Because of the way that we vectorize our implementations of forward and back propagation, the calculations on each step are done in a single matrix multiplication operation. This is great for performance’s sake, but at scale, it represents an issue. Because most deep-learning applications tend to amass huge datasets to get piped into them, it becomes increasingly difficult to perform all of these in-memory computations when you can’t, well, hold everything in memory.

Mini Batch: A Solution

If we refer to the “do it all at once” training as Batch Gradient Descent, then Mini Batch Gradient Descent involves splitting our original dataset up into a handful of smaller datasets, then running each of them through the algorithms we’ve been using. In pseudocode:

for batch in batch_dataset(X, y):
    forward_prop()
    cost_fn()
    back_prop()
    update_weights()

It’s important to note that the batch_dataset() has two steps:

  • Shuffling the dataset, maintaining matching X, y pairs
  • Partitioning the shuffled data into several, smaller batches

Cost Function Over Time

With batch gradient descent, our cost function monotonically decreased over time as we continually iterated over the dataset.

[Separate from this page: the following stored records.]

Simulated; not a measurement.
{"formula": "Rb2KScH6", "space_group": "Fm-3m", "property": "effective masses", "method": {"name": "r²SCAN without spin–orbit coupling or phonons, as the bare bands' conductivity masses, averaged over each edge's carriers at 300 K", "program": "The DFT code and BoltzTraP2 26.3.1", "known_error": "In our tests against HSE06 with spin–orbit coupling, r²SCAN's mean masses were 8% off for the electrons of 12 semiconductors and 13% off for the holes of nine, which were mostly too light."}, "notes": ["The distance to the next band is the least at one k-point, among the states within 0.1 eV of the edge.", "Spin–orbit coupling splits a degenerate valence top, and in our tests on nine cubic crystals made the holes' density-of-states mass 1.8 times lighter.", "The remaining notes are on the crystal's structure and ground state.", "The gap in r²SCAN is typically 20 to 30% too narrow, by our tests."], "structure": {"cell": {"a": 9.121}, "sites": [["Rb", "8c", 0.25, 0.25, 0.25], ["K", "4a", 0, 0, 0], ["Sc", "4b", 0.5, 0.5, 0.5], ["H", "24e", 0.2821, 0, 0]], "relaxed_in": "r²SCAN", "starting_structure": "a calculated one from the Open Quantum Materials Database"}, "values": {"electron_mass_mₑ": 0.87, "electron_density_of_states_mass_mₑ": 1.7, "effective_density_of_conduction_states_at_300_K_per_cm3": 5.8e+19, "conduction_bottom_at": "X", "distance_to_the_next_conduction_band_eV": 0.64, "hole_mass_mₑ": 2.6, "hole_density_of_states_mass_mₑ": 9.7, "effective_density_of_valence_states_at_300_K_per_cm3": 7.6e+20, "valence_top_at": "X", "distance_to_the_next_valence_band_eV": 0.0}, "ground_state": {"method": "r²SCAN", "program": "dft", "energy_above_hull_meV_per_atom": 22, "magnetic_order": "none"}, "notes_on_the_results": {"notes": ["Two bands meet at the valence top, to within 5 meV."]}, "run_times": {"this_property": ["r²SCAN single point with band energies, 3 runs (10 atoms, 4×4×4 k-mesh): from 7 s (bands at 106 k-points) to 11 s (bands at 108 k-points) on 4 vCPUs, summing to 27 s.", "r²SCAN single point with band energies, 2 runs (10 atoms, 4×4×4 k-mesh, bands at 320 k-points): 7 to 10 s each on 16 vCPUs (Intel Xeon).", "BoltzTraP2, band interpolation and Boltzmann transport (10 atoms, 6 bands, 210 irreducible k-points): 5 s on 4 vCPUs (AMD EPYC).", "Together these used 6.7 vCPU-minutes."]}}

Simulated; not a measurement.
{"formula": "Y2ZnS4", "space_group": "Pnma", "property": "vacancy", "of": {"defect": "S vacancy", "site": ["S", "8d", 0.1679, 0.5158, 0.2463], "charge": 0}, "method": {"name": "r²SCAN supercell, relaxed in a fixed cell", "program": "dft", "known_error": "In 25 pure metals the vacancy's energy was 0.3 eV from the measured one on average and up to 1.1 eV off, and five vacancies other than O's in compounds with a gap were 0.2 to 1.1 eV too low; no alloy or metallic compound was checked, and of magnetic compounds only two oxides, whose O vacancies were 0.3 and 0.9 eV too high."}, "notes": ["It is in a supercell of 84 atoms that repeats every 10.1 Å.", "In the compound the chemical potential of S is at most its element's, and wherever it is lower, the vacancy costs less by as much.", "Only the neutral defect was calculated, though in a crystal with a gap a charged one may cost less.", "An element's sites are numbered in the order in which the structure lists them.", "The remaining notes are on the crystal's structure and ground state.", "The gap in r²SCAN is typically 20 to 30% too narrow, by our tests."], "caution": "The crystal's structure or ground state is in some doubt; see the notes after the results.", "values": {"formation_energy_with_its_atom_put_in_its_element_eV": 4.11, "the_same_with_no_atom_moved_eV": 4.67, "element_as": "orthorhombic S₈ (space group Fddd)", "change_of_net_moment_muB": 0.0}, "structure": {"cell": {"a": 13.518, "b": 7.892, "c": 6.306}, "sites": [["Y", "4a", 0, 0, 0], ["Y", "4c", 0.2336, 0.25, 0.4947], ["Zn", "4c", 0.4081, 0.25, 0.912], ["S", "4c", 0.0687, 0.25, 0.7414], ["S", "4c", 0.4096, 0.25, 0.2738], ["S", "8d", 0.1679, 0.5158, 0.2463]], "relaxed_in": "r²SCAN", "starting_structure": "a calculated one from the Materials Project"}, "ground_state": {"method": "r²SCAN", "program": "dft", "energy_above_hull_meV_per_atom": 17, "magnetic_order": "none"}, "notes_on_the_results": {"notes": ["Of the sites that DFT relaxed, the cheapest is S3.", "Relaxing moves the nearest atoms: 1 Zn by 0.75 Å inwards; 3 Y by 0.07 Å outwards.", "The crystal's gap in r²SCAN is 2.77 eV, and the vacancy leaves 2.0 electrons in it, about 0.9 eV above the valence band.", "A learned potential (PET-OMat) gave DFT its first guesses. It also pushed the atoms around this vacancy to look for other minima, and the lowest that it reached in that way led DFT to the same energy as another starting structure. From the undistorted crystal, DFT reached the same energy. Also relaxed: S1, 0.04 eV higher (its largest move is Zn's 0.73 Å and its highest filled level lies about 0.9 eV above the valence band); S2, 0.13 eV higher (its largest move is Zn's 0.83 Å and its highest filled level lies about 0.7 eV above the valence band).", "The remaining notes are on the crystal's structure and ground state.", "Learned potentials relaxed some other structures of this formula and put them higher, and DFT didn't calculate them, so one may still be lower."]}, "run_times": {"this_property": ["The learned potential PET-OMat, relaxations of a supercell with a vacancy (83 atoms, 3 defect positions): 78 s on 16 vCPUs (AMD EPYC).", "r²SCAN relaxation in a fixed cell, 9 runs (4 k-points): from 29 s (83 atoms, 8 steps) to 87 s (83 atoms, 10 steps) on 16 vCPUs, summing to 7.4 min.", "r²SCAN single point, 22 runs (83 atoms): from 19 s (4 k-points) to 73 s (4 k-points, spin-polarised) on 16 vCPUs, summing to 15 min.", "r²SCAN single point, 2 runs (28 atoms): 20 s (12 k-points) and 42 s (36 k-points) on 4 vCPUs (Intel Xeon).", "Together these used 6.3 vCPU-hours.", "Its runs, timed or not, include those on the perfect crystal, but not any shared ones behind its element's energy."]}}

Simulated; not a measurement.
{"formula": "Ti3V2Mo3", "space_group": "Immm", "property": "electric field gradients and quadrupole couplings", "method": {"name": "r²SCAN", "program": "dft", "known_error": "In our tests on 74 crystals, 83 quadrupole couplings of various elements lay typically 10% from the measured ones, and within 25% four times in five, though small ones can be far off."}, "notes": ["The gradients are for atoms at rest. Vzz is the tensor's principal value of largest size. A coupling is the size of eQVzz/h, for the isotope's tabulated quadrupole moment Q (Stone, IAEA, INDC(NDS)-0833, 2021). A site's number counts its element's sites in the structure's order."], "caution": "Some of these results are doubtful; see the notes after them.", "values": {"sites": {"Ti1": {"Vzz_1e21_V_per_m2": -1.23, "asymmetry": 0.35, "isotope": "49Ti", "quadrupole_coupling_size_MHz": 7.32, "highest_NQR_line_MHz": 1.55}, "Ti2": {"Vzz_1e21_V_per_m2": -1.23, "asymmetry": 0.8, "isotope": "49Ti", "quadrupole_coupling_size_MHz": 7.35, "highest_NQR_line_MHz": 1.47}, "V": {"Vzz_1e21_V_per_m2": 1.63, "asymmetry": 0.53, "Vzz_axis": "along c", "isotope": "51V", "quadrupole_coupling_size_MHz": 2.05, "highest_NQR_line_MHz": 0.427}, "Mo1": {"Vzz_1e21_V_per_m2": 3.24, "asymmetry": 0.48, "isotope": "95Mo", "quadrupole_coupling_size_MHz": 1.72, "highest_NQR_line_MHz": 0.496}, "Mo2": {"Vzz_1e21_V_per_m2": 5.21, "asymmetry": 0.6, "isotope": "95Mo", "quadrupole_coupling_size_MHz": 2.77, "highest_NQR_line_MHz": 0.784}}}, "structure": {"cell": {"a": 3.158, "b": 4.582, "c": 16.914}, "sites": [["Ti", "2a", 0, 0, 0], ["Ti", "4j", 0.5, 0, 0.3755], ["V", "4i", 0, 0, 0.2438], ["Mo", "2c", 0.5, 0.5, 0], ["Mo", "4j", 0.5, 0, 0.1346]], "relaxed_in": "r²SCAN", "starting_structure": "a calculated one from the Alexandria database"}, "ground_state": {"method": "r²SCAN", "program": "dft", "energy_above_hull_meV_per_atom": 60, "magnetic_order": "none"}, "notes_on_the_results": {"notes": ["By Löwdin's projections, V's d orbitals hold 3.95 electrons, and dxy + dx²−y² − (dxz + dyz)/2 − dz² is −0.12, with z along the axis of Vzz. These counts move charge from anions to cations, so they compare only between sites with like neighbours, and to about 0.03 electron. A positive imbalance makes Vzz more positive, but uneven p orbitals, which aren't counted, often outweigh it.", "At Ti1, Ti2, Mo1 and Mo2, a coarser mesh of k-points may change the gradient by up to a quarter, or by 0.04 × 10²¹ V/m² where it is small.", "Where the asymmetry is near 1, Vzz's sign and axis say little."]}, "run_times": {"this_property": ["r²SCAN single point with electric field gradients, 2 runs (8 atoms): 16 s (1,620 k-points) and 24 s (3,240 k-points) on 16 vCPUs (AMD EPYC).", "r²SCAN single point (8 atoms, 768 k-points): 29 s on 4 vCPUs (AMD EPYC).", "Together these used 13 vCPU-minutes."]}}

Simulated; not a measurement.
{"formula": "Ca3Al2Sn2", "space_group": "Immm", "property": "plasma frequency and Fermi velocity", "method": {"name": "r²SCAN", "program": "The DFT code and BoltzTraP2 26.3.1", "known_error": "In our tests on 28 metals, its plasma frequencies missed the measured ones by 13% in the median and were mostly too high, most of all in the magnets Fe and FeSn, at 1.7 and 2.6 times the measured."}, "notes": ["BoltzTraP2 interpolated the bands from 192 irreducible k-points. The sums over the Fermi surface are at 300 K, without spin–orbit coupling. The plasma frequency is Drude's, unscreened. All electrons are taken to have one mean free path λ, which isn't calculated. Correlations that make electrons heavier are left out."], "structure": {"cell": {"a": 4.375, "b": 4.692, "c": 19.216}, "sites": [["Ca", "2a", 0, 0, 0], ["Ca", "4j", 0.5, 0, 0.1832], ["Al", "4i", 0, 0, 0.435], ["Sn", "4j", 0.5, 0, 0.3543]], "relaxed_in": "r²SCAN", "starting_structure": "a calculated one from the Alexandria database"}, "values": {"plasma_frequency_eV": 2.58, "rms_fermi_velocity_1e5_m_per_s": 5.24, "resistivity_times_mean_free_path_1e-16_ohm_m2": 40.1, "lowest_plasma_frequency_eV": 1.13, "highest_plasma_frequency_eV": 3.08, "resistivity_times_mean_free_path_along_best_axis_1e-16_ohm_m2": 25.6, "resistivity_times_mean_free_path_along_worst_axis_1e-16_ohm_m2": 214}, "ground_state": {"method": "r²SCAN", "program": "dft", "energy_above_hull_meV_per_atom": 10, "magnetic_order": "none"}, "notes_on_the_results": {"notes": ["The plasma frequency is 3.08 eV along b, 3.04 along a and 1.13 along c, with a root mean square of 2.58. On their own k-mesh, these sums have 0.26 states per eV and atom at the Fermi level.", "The resistivity times λ is 25.6 × 10⁻¹⁶ Ω m² along a, 32.2 along b and 214 along c, with a harmonic mean of 40.1."]}, "run_times": {"this_property": ["r²SCAN single point with band energies (7 atoms, 243 k-points, bands at 76 k-points): 12 s on 4 vCPUs (AMD EPYC).", "r²SCAN single point with band energies, 2 runs (7 atoms, 243 k-points): 8 s (bands at 192 k-points) and 11 s (bands at 320 k-points) on 16 vCPUs (AMD EPYC).", "BoltzTraP2, band interpolation and Boltzmann transport, 2 runs (7 atoms, 3 bands): 2 s (76 irreducible k-points) and 3 s (192 irreducible k-points) on 4 vCPUs (AMD EPYC).", "Together these used 6.2 vCPU-minutes."]}}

from IPython.display import Image

Image('images/batch_descent.png')

png

Alternatively, because we’re taking random samples of data, some samples may yield more error than others within the same iteration, so we get this local oscillation / global decrease behavior that makes for less-neat performance investigation.

from IPython.display import Image

Image('images/mini_batch_descent.png')

png

Determining Batch Size

So how many batches should we break our data up into? Consider a dataset with m training examples.

At two extremes we can have:

  • m batches.

    • This undoes all of the performance gains that we got with vectorization
  • 1 batch

    • This is just batch gradient descent, which, again, we can’t fit into memory

And for Computational Reasons™, our batches should always be a power of 2. Typically in 64, 128, 256, 512. Be careful to ensure that your batch fits into memory!

When to Even Bother?

If you have a small training set (m < 2000), just use batch gradient descent.